Monday, July 14, 2003

Why Do I Blog? An Apologia

I realize, now late into the game, that I've never tried to set down why it is that I write this blog. A million people have millions of reasons to write their blog: some sublime, some self-absorbed, some bad. I probably share all of these reasons.

1. I am a terrible writer. Well... not quite in that sense. But I have a deep flaw as a writer, which is that I stew and mull over prose for a very long time, much to the dismay of editors I've worked with. "No," I'll say, "I"m just not happy with it." They insist that it's fine, but I want to do another draft, although I can't quite say what it is that displeases me. Blogging, in contrast, is me spilling out my unformed ideas with no second draft. I'm hoping that this discipline of undisciplineness will make me a more agile writer. Someone said that mostly what writers do is re-write, and that's true, which is why, generally, blogging isn't really writing.
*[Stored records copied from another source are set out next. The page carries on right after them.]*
Computed properties of Ga3Al2P4As (R3m)

The starting structure is that of GaP (F-43m), with 2/5 of the Ga replaced by Al and 1/5 of the P replaced by As in one ordered arrangement.

How was it computed?
Structure relaxed by PBE in a DFT program. Also run on that structure: the hybrid HSE06. Relaxed separately: the machine-learned potential SevenNet-l3i5.

Computing times, on virtual CPUs of a shared Intel Xeon (Granite Rapids) server
Method | k-points | One run
PBE | 7×7×7 | 2 min on 1 CPU
r2SCAN+D3(BJ)-ATM | 7×7×7 | 90 s on 1 CPU
HSE06 | 4×4×4 | 4.9 min on 2 CPUs
SevenNet-l3i5 | n/a | under 1 s on 1 CPU
One run is the wall time to compute the 10-atom cell from scratch, at fixed geometry with those k-points, plus any analysis of its bands, orbitals and charges, which differs between methods.

The formation energy's elemental references include orthorhombic P.

What does the calculation predict?
Property | PBE | HSE06 | SevenNet-l3i5
Band gap (eV) | 1.33 | 1.98 | n/a
Formation energy (eV/atom) | −0.487 | n/a | −0.492
Volume per atom (Å³) | 21.40 | n/a | 21.28
Bulk modulus (GPa) | 76 | n/a | 75
Harmonic-mean hole mass (m_e) | 0.23 | n/a | n/a

In PBE the gap is direct; the valence edge is mainly As p; the conduction edge is mainly Ga s and P s.

What is known of its stability?
At 0 K, PBE finds no imaginary vibration at the zone centre.

Where are the atoms?
The crystal is trigonal (R3m). Its primitive cell in fractional coordinates:
a, b, c = 3.926, 3.926, 16.188 Å; α, β, γ = 96.97°, 96.97°, 60°
Al 0.9993 0.9993 0.9979
Al 0.8017 0.8017 0.4051
P 0.9497 0.9497 0.8491
P 0.5504 0.5504 0.6513
P 0.151 0.151 0.453
P 0.3486 0.3486 0.0458
Ga 0.6 0.6 0.8
Ga 0.2008 0.2008 0.6025
Ga 0.3982 0.3982 0.1947
As 0.7502 0.7502 0.2506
Computed properties of TiV2Si2 (P4/mbm)

This crystal was derived from TiTa2Si2 (P4/mbm) by replacing Ta by V.

How was it computed?
The geometry is from r2SCAN (our DFT code, 500 eV cutoff) under symmetry constraints. Values from PBEsol (our DFT code) follow a separate relaxation.

Computing times, on virtual CPUs of a shared AMD EPYC server
Method | k-points | One run
r2SCAN (our DFT code) | 5×5×9 | 45 s on 1 CPU
PBEsol (our DFT code) | 5×5×9 | 19 s on 1 CPU
SCAN (VASP) | 5×5×9 | not given
HSE06 (our DFT code) | 5×5×9 | 61 s on 4 CPUs
One run is the wall time to compute the 10-atom cell from scratch, at fixed geometry with those k-points, plus any analysis of its bands, orbitals and charges, which differs between methods.

The resistivity is only the part that phonons cause in a perfect, ordered crystal, by the Boltzmann equation with harmonic phonons and no thermal expansion. In tests, half of 74 compounds measured 1.1 to 2 times r2SCAN's value, or 1.2 to 2.1 times PBEsol's, in part from their defects. A quarter measured more, carbides often several times as much, and a few about a third less than was computed. The mean over directions is the inverse of the mean conductivity, and is near a polycrystal's value.

Where are the atoms?
The crystal is tetragonal (P4/mbm). Its primitive cell in fractional coordinates:
a, b, c = 6.484, 6.484, 3.224 Å; α, β, γ = 90°, 90°, 90°
Si 0.372 0.872 0
Si 0.628 0.128 0
Si 0.128 0.372 0
Si 0.872 0.628 0
Ti 0 0 0
Ti 0.5 0.5 0
V 0.1705 0.6705 0.5
V 0.8295 0.3295 0.5
V 0.3295 0.1705 0.5
V 0.6705 0.8295 0.5

What does the calculation predict?
Property | Method and value
Formation energy (eV/atom) | r2SCAN gives −0.654, PBEsol gives −0.673
Volume per atom (Å³) | r2SCAN gives 13.55, PBEsol gives 13.37
Resistivity from phonons at 300 K (mean over directions), in μΩ cm | r2SCAN gives 44.2, PBEsol gives 38.3
Bulk modulus (GPa) | PBEsol gives 186

It has no band gap in r2SCAN, and the states at the Fermi level are mainly V d and Ti d. It has none in HSE06 either.

What is known of its stability?
At 0 K, r2SCAN finds no imaginary vibration in a supercell of 160 atoms.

AuAlPBr (R3m)

The starting structure is that of MgS (Fm-3m), with S replaced by equal parts of P and Br and Mg replaced by equal parts of Au and Al in one ordered arrangement.

How was it computed?
We optimised the atoms and lattice with plane-wave PBE+D3(BJ) in GPAW, keeping the symmetry.

Computing times, on virtual CPUs of a shared server
Method | k-points | One run
PBE+D3(BJ) (GPAW) | 11×11×11 | 5.2 min on 2 CPUs
r2SCAN (VASP) | 11×11×11 | not given
One run is the wall time to compute the 4-atom cell from scratch, at fixed geometry with those k-points, plus any analysis of its bands, orbitals and charges, which differs between methods.

A machine-learned potential finds that this structure, once disturbed, distorts and gains at least 183 meV per atom. The density of states is a broadened average over interpolated bands, and can be 20% or more from the value at the Fermi level itself. The formation energy's elemental references include the Br2 molecule and orthorhombic P. The Fermi velocity is from interpolated bands, which at times puts it 10 to 20% too low.

Where are the atoms?
data_AuAlPBr
_symmetry_space_group_name_H-M 'R3m'
_symmetry_Int_Tables_number 160
_cell_length_a 3.734
_cell_length_b 3.734
_cell_length_c 19.994
_cell_angle_alpha 90
_cell_angle_beta 90
_cell_angle_gamma 120
loop_
_atom_site_label
_atom_site_fract_x
_atom_site_fract_y
_atom_site_fract_z
Al1 0 0 0.9808
P1 0 0 0.2585
Br1 0 0 0.737
Au1 0 0 0.5236

What does the calculation predict?
Property | PBE+D3(BJ)
Formation energy (eV/atom) | −0.252
Volume per atom (Å³) | 20.12
Density of states at E_F (states/eV per atom) | 0.27
Mean Fermi velocity (10⁵ m/s) | 4.4

It has no band gap in PBE+D3(BJ), and the states at the Fermi level are mainly P p and Au d.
Monoclinic Ba4PN from first principles

The starting structure is a calculated one from the Alexandria database (agm005789612).

r2SCAN: meta-GGA DFT, gave the structure
PBEsol: plane-wave DFT, relaxed for itself

Computing times, on virtual CPUs of a shared AMD EPYC server
Method | k-points | One run
r2SCAN | 5×9×5 | 58 s on 1 CPU
PBEsol | 5×9×5 | 47 s on 1 CPU
r2SCAN (second run) | 5×9×5 | 44 s on 1 CPU
HSE06 | 4×7×4 | 82 s on 2 CPUs
HSE03+SOC | 4×7×4 | 3.1 min on 8 CPUs
One run is the wall time to compute the 6-atom cell from scratch, at fixed geometry with those k-points, plus any analysis of its bands, orbitals and charges, which differs between methods.

The formation energy's elemental references include orthorhombic P. The plasma energy is the unscreened one, from the bands' slopes on the Fermi surface, which was sampled on a fine grid of its own, and not on the k-mesh. It is not the plasmon's energy, which is shifted by transitions between bands. Among metals that have been measured, Drude fits to optical data mostly come within 10% of such values for simple and noble metals. They are up to about 40% lower for transition metals and their compounds, and lower still for strongly correlated ones. The mean over directions is a root mean square. The product ρλ of resistivity and mean free path follows from the Fermi surface alone, which was sampled on a fine grid of its own, and not on the k-mesh. It assumes one mean free path λ for all electrons, and gives neither ρ nor λ by itself. The smaller it is, the less resistivity a thin film's or wire's surfaces add. As a guide to real films it is rough: among metals that have been measured, fits to resistivity against thickness match it for some, and are larger for most, at times tenfold. The mean over directions is a harmonic one.

Property | Method and value
Formation energy (eV/atom) | r2SCAN gives −0.755, PBEsol gives −0.640
Volume per atom (Å³) | r2SCAN gives 43.05, PBEsol gives 40.24
Drude plasma energy (mean over directions), in eV | r2SCAN gives 1.79, PBEsol gives 1.73
Resistivity times mean free path, ρλ (mean over directions), in 10⁻¹⁶ Ω m² | r2SCAN gives 53.7, PBEsol gives 45.0

It has no band gap in r2SCAN. It has none in HSE06 or HSE03+SOC either.

At 0 K, PBEsol finds no imaginary vibration in a supercell of 72 atoms.

{"space_group": "P2/m (No. 10)", "abc_angstrom": [7.596, 4.315, 8.134], "angles": [90, 104.35, 90], "sites": [["N", "1e", 0.5, 0.5, 0], ["P", "1a", 0, 0, 0], ["Ba", "2m", 0.6943, 0, 0.1935], ["Ba", "2n", 0.2571, 0.5, 0.2075]]}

Crystal record: Ga3B2NP4 (R3m)

This crystal was modelled from Ga3Al2NP4 (R3m; itself made from GaP by substitution) by replacing Al by B.

How was it computed?
Structure relaxed by r2SCAN in the program VASP. Relaxed separately: PBEsol (VASP) and the machine-learned potential PET-MAD-S 1.6.

Computing times, on virtual CPUs of a shared Intel Xeon server
Method | k-points | One run
r2SCAN (VASP) | 10×10×10 | 2 min on 12 CPUs
PBEsol (VASP) | 10×10×10 | 2.2 min on 4 CPUs
PET-MAD-S 1.6 | n/a | under 1 s on 1 CPU
One run is the wall time to compute the 10-atom cell from scratch, at fixed geometry with those k-points, plus any analysis of its bands, orbitals and charges, which differs between methods.

The formation energy's elemental references include orthorhombic P.

Where are the atoms?
The crystal is trigonal (R3m). Its primitive cell in POSCAR format:
Ga3B2NP4
1.0
1.7343 3.0039 0
-1.7343 3.0039 0
0 -2.0026 14.4021
N B P Ga
1 2 4 3
Direct
0.1539 0.1539 0.4618
0.1898 0.1898 0.5695
0.4044 0.4044 0.2131
0.9495 0.9495 0.8484
0.5393 0.5393 0.6178
0.7519 0.7519 0.2556
0.359 0.359 0.077
0.0027 0.0027 0.0082
0.5931 0.5931 0.7793
0.8064 0.8064 0.4192

What does the calculation predict?
Property | Method and value
Formation energy (eV/atom) | r2SCAN gives −0.280, PBEsol gives −0.221, PET-MAD-S 1.6 gives −0.297
Volume per atom (Å³) | r2SCAN gives 15.01, PBEsol gives 14.85, PET-MAD-S 1.6 gives 14.91
Bulk modulus (GPa) | PET-MAD-S 1.6 gives 120

It has no band gap in r2SCAN.

What is known of its stability?
At 0 K, PET-MAD-S 1.6 finds no imaginary vibration in a supercell of 40 atoms.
ScZrNi2 (Fm-3m)

ScZrNi2 was derived from ScZrRu2 (Fm-3m) by replacing Ru by Ni.

Method
Structure relaxed by PBEsol in a DFT program. Relaxed separately: the machine-learned potential SevenNet-l3i5.

Computing times, on virtual CPUs of a shared AMD EPYC server
Method | k-points | One run
PBEsol | 11×11×11 | 14 s on 1 CPU
r2SCAN | 11×11×11 | 21 s on 1 CPU
HSE06 | 9×9×9 | 26 s on 4 CPUs
SevenNet-l3i5 | n/a | under 1 s on 1 CPU
PBEsol+DMFT (w2dynamics) | 16×16×16 | not given
One run is the wall time to compute the 4-atom cell from scratch, at fixed geometry with those k-points, plus any analysis of its bands, orbitals and charges, which differs between methods. DMFT's k-points and times are for primitive cells, which can have fewer atoms, and one run covers its bands and all the iterations of its loop.

The properties listed below are for a state with no moment on Ni. The plasma energy is the unscreened one, from the bands' slopes on the Fermi surface, which was sampled on a fine grid of its own, and not on the k-mesh. It is not the plasmon's energy, which is shifted by transitions between bands. Among metals that have been measured, Drude fits to optical data mostly come within 10% of such values for simple and noble metals. They are up to about 40% lower for transition metals and their compounds, and lower still for strongly correlated ones. The product ρλ of resistivity and mean free path follows from the Fermi surface alone, which was sampled on a fine grid of its own, and not on the k-mesh. It assumes one mean free path λ for all electrons, and gives neither ρ nor λ by itself. The smaller it is, the less resistivity a thin film's or wire's surfaces add. As a guide to real films it is rough: among metals that have been measured, fits to resistivity against thickness match it for some, and are larger for most, at times tenfold.

Properties
Formation energy (eV/atom): PBEsol gives −0.437, SevenNet-l3i5 gives −0.450
Volume per atom (Å³): PBEsol gives 15.57, SevenNet-l3i5 gives 16.42
Drude plasma energy (mean over directions), in eV: PBEsol gives 5.11
Resistivity times mean free path, ρλ (mean over directions), in 10⁻¹⁶ Ω m²: PBEsol gives 8.46

It has no band gap in PBEsol, and the states at the Fermi level are mainly Zr d, Ni d and Sc d. It has none in HSE06 either. Dynamical mean-field theory (PBEsol+DMFT in w2dynamics; U = 8.5 eV and J = 0.93 eV on Ni d) describes the paramagnet at 600 K. Such results depend on U and J. The paramagnet is a Fermi liquid. It has a mass enhancement of 1.2 and no large unscreened d moment.

Stability
At 0 K, PBEsol finds an imaginary vibration in a supercell of 256 atoms, which may only come from too few k-points.

Structure
data_ScZrNi2
_symmetry_space_group_name_H-M 'Fm-3m'
_symmetry_Int_Tables_number 225
_cell_length_a 6.293
_cell_length_b 6.293
_cell_length_c 6.293
_cell_angle_alpha 90
_cell_angle_beta 90
_cell_angle_gamma 90
loop_
_atom_site_label
_atom_site_fract_x
_atom_site_fract_y
_atom_site_fract_z
Sc1 0 0 0
Zr1 0 0 0.5
Ni1 0.25 0.25 0.25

2. "Write every day." Richard Gabriel is a poet and computer scientist, and he's been writing a poem a day for more than two years. Partly it's a form of practice, and partly it's an exercise in quantity: like evolution, you create more offspring than the environment can support, and the best ones survive. He tells a story worth repeating of a arts teacher who taught a class of pottery. One half of the class, she announced at the beginning of the course, would be judged only on a single piece. They could make as many as they wanted, but only the quality of a single piece would determine their grade. The other half would be judged on nothing but the gross weight of their output for the course, with no adjustment for quality, upwards or downwards. The half graded by weight produced much better work. This blog is my attempt at being graded by weight: if I write enough paragraphs, presumably some of them will be interesting.

3. I have too many ideas. Related to point 1, above, I write slowly. Which means that for the last few years especially, I've had far more ideas than I have any useful outlets to pursue. Ideas for cool software projects, language features, random rants about technology. I plan to get to them someday, never do, and eventually someone else does it. So I put my ideas on the web for all to read and, maybe, profit by. I figure that at worst, nothing will happen, and I'm even. Maybe someone else will like an idea and run with it and get rich. Great.

Hmm. Reading back over what I just wrote, I realize that it's exactly the kind of self-absorbed, blogging-about-blogging crap that I wanted to avoid when I started. Well, so be it just this once, but I promise I'll be better. I suppose that this post is really an apology or perhaps better a warning: the kind of things I'll post in this blog may not be well-thought out, or sensible, or coherent (domain name notwithstanding). This space is my drafting board for ideas in progress. Hope you enjoy it.